BRIEF - From the court opinion on the admissibility of an interview, list every citation that uses the word "at" before its page number or numbers.

6. As noted above, however, reliance on the writing diminished midway through the interview, and Samantha began to spontaneously provide specific and consistent detail about the alleged molest and the circumstances surrounding it.
*606 7. The Court therefore finds that a portion of the December 3, 1999 statement is sufficiently reliable and trustworthy to pass statutory and constitutional muster. The following portions are hereby deemed admissible:
Page 14, line 2, through page 17, line 5. Page 17, line 14 through page 27, line 6, Page 27, line 21 through page 87, line 4, Page 87, last three words of line 8, through page 41, line 10.
Page 41, line 15, through page 45 line 16. *
8. The Court further finds that the redacted lines from the pages cited above contain inadmissible statements of Detective McGraw that impermissibly vouch for the credibility of Samantha Frost and or significant passages of leading questions to which Samantha merely responded with a non-verbal response.
The Court hereby orders the State to prepare a redacted version of the taped statement consistent with this order and to provide counsel for the Defendant with a copy of that tape by noon Saturday, September 9, 2000.

R. at 96-97.

Although Judge Magnus Stinson's order sets forth the relevant law and thoughtfully and thoroughly applies it to all of the points raised by Lewis, Lewis nevertheless takes issue with the admission of any of the interview on the basis that "[ilf the writing of the note was coached, then the entire interview with the detective is tainted because the note drives the rest of what was said during the interview." Brief of Appellant at 18. We disagree.

The interviews admissibility turns on the Pierce factors and the concern for particularized guarantees of trustworthiness expressed in Wright. We agree with Judge Magnus-Stinson that later portions of the interview, during which S.F. provided specific and consistent detail about the incident without relying on the note, were sufficiently reliable to pass statutory and constitutional muster. This is especially true in this case, where defense counsel was given the opportunity to cross-examine S.F. and her parents about the "potential for any implantation or cleansing of the child's story." Pierce, 677 N.E.2d at 45.

SUPPLIED INFORMATION -
N in place of one Sr atom (Cl9F9K9N10Sr17, charge -3), loosely relaxed in r2SCAN:
54
Lattice="-11.6024 0 0 -5.8012 -10.048 0 -5.8012 3.3493 10.0787" pbc="T T T"
N -11.517 -6.676 0.037
N -7.896 -6.664 0.022
N -13.477 -3.291 0.037
N -9.638 -3.331 0.044
N -11.645 -0.161 0.015
N -5.777 -3.342 0.057
N -7.722 0.009 0.054
N -3.892 -0.022 0.122
N -15.902 -6.946 0.537
Sr -9.686 -7.78 1.406
Sr -13.596 -7.709 1.362
Sr -3.798 -4.575 1.363
Sr -11.578 -4.452 1.355
Sr -7.696 -4.517 1.372
Sr -9.699 -1.063 1.378
Sr -5.821 -1.131 1.419
Sr -1.906 -1.147 1.408
K -17.586 -7.925 1.936
F -13.377 -5.484 2.926
F -11.636 -8.876 3.105
F -9.733 -5.599 3.135
F -6.175 -5.35 3.137
F -11.641 -2.277 3.144
F -3.833 -2.28 3.099
F -7.643 -2.187 3.142
F -9.638 0.679 3.139
F -2.111 1.005 3.262
K -9.619 -3.326 4.531
K -11.717 -6.68 4.59
K -7.701 -6.731 4.613
K -13.574 -3.449 4.59
K -5.721 -3.404 4.61
K -11.604 0.045 4.608
K -3.929 -0.03 4.55
K -7.737 0.083 4.615
Cl -5.726 -1.082 6.533
Cl -9.682 -7.78 6.62
Cl -7.726 -4.481 6.612
Cl -13.507 -1.143 6.615
Cl -9.674 -1.108 6.611
Cl -17.388 -7.809 6.686
Cl -13.567 -7.772 6.679
Cl -15.438 -4.521 6.679
Cl -11.566 -4.447 6.663
Sr -19.117 -2.109 8.612
Sr -17.393 -5.555 8.816
Sr -15.422 -2.234 8.76
Sr -13.526 1.115 8.8
Sr -9.638 1.105 8.808
Sr -17.385 1.151 8.762
Sr -13.492 -5.56 8.909
Sr -21.299 -5.462 8.927
Sr -11.514 -2.314 8.928
N -20.769 -3.062 9.752

N in place of one Sr atom (Cl9F9K9N10Sr17, charge +2, atomic moments summing to 0.7 μB), loosely relaxed in r2SCAN:
54
Lattice="-11.6024 0 0 -5.8012 -10.048 0 -5.8012 3.3493 10.0787" pbc="T T T"
N -13.599 -9.965 0.044
N -9.608 -9.972 0.04
N -5.826 -7.202 0.014
N -11.6 -6.707 -0.001
N -7.014 -6.699 0.027
N -4.642 -6.7 0.041
N -13.622 -3.505 0.005
N -9.58 -3.501 0.004
Sr -5.799 -1.1 1.334
Sr -11.603 -4.496 1.387
Sr -7.625 -4.342 1.422
Sr -3.98 -4.347 1.415
Sr -9.703 -1.104 1.408
Sr -1.897 -1.106 1.407
Sr -13.492 -7.922 1.468
Sr -9.697 -7.922 1.46
F -11.599 -8.844 2.912
F -13.609 -5.632 2.935
F -9.589 -5.632 2.935
F -5.798 -5.269 3.047
F -7.672 -2.271 2.957
F -3.937 -2.278 2.954
F -11.605 -2.247 2.989
F -9.359 0.96 3.049
F -2.239 0.959 3.043
K -15.548 -6.748 4.444
K -7.654 -6.747 4.445
K -11.602 0.125 4.357
K -13.57 -3.361 4.517
K -9.64 -3.363 4.517
K -11.601 -6.594 4.567
K -7.587 -0.039 4.571
K -4.011 -0.035 4.567
K -5.801 -3.356 4.685
Cl -13.634 -1.055 6.528
Cl -9.569 -1.061 6.528
Cl -17.403 -7.844 6.611
Cl -13.504 -7.794 6.581
Cl -9.698 -7.789 6.583
Cl -15.379 -4.508 6.675
Cl -7.825 -4.507 6.676
Cl -11.603 -4.337 6.655
Cl -17.394 -1.216 6.712
Sr -11.605 -1.779 8.424
Sr -17.402 -5.583 8.712
Sr -19.295 -2.242 8.732
Sr -15.491 -2.25 8.744
Sr -17.401 0.991 8.719
Sr -13.61 1.224 8.728
Sr -9.595 1.214 8.726
Sr -21.431 -5.668 8.813
Sr -13.383 -5.675 8.802
N -17.405 3.039 9.949
N -11.603 0.1 10.016

N in place of one Sr atom (Cl9F9K9N10Sr17, charge -2, atomic moments summing to 0.6 μB), loosely relaxed in r2SCAN:
54
Lattice="-11.6024 0 0 -5.8012 -10.048 0 -5.8012 3.3493 10.0787" pbc="T T T"
N -7.866 -6.641 0.004
N -9.648 -3.338 0.041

SOLUTION TO THE PROBLEM -
- R. at 96-97
- Brief of Appellant at 18
- Pierce, 677 N.E.2d at 45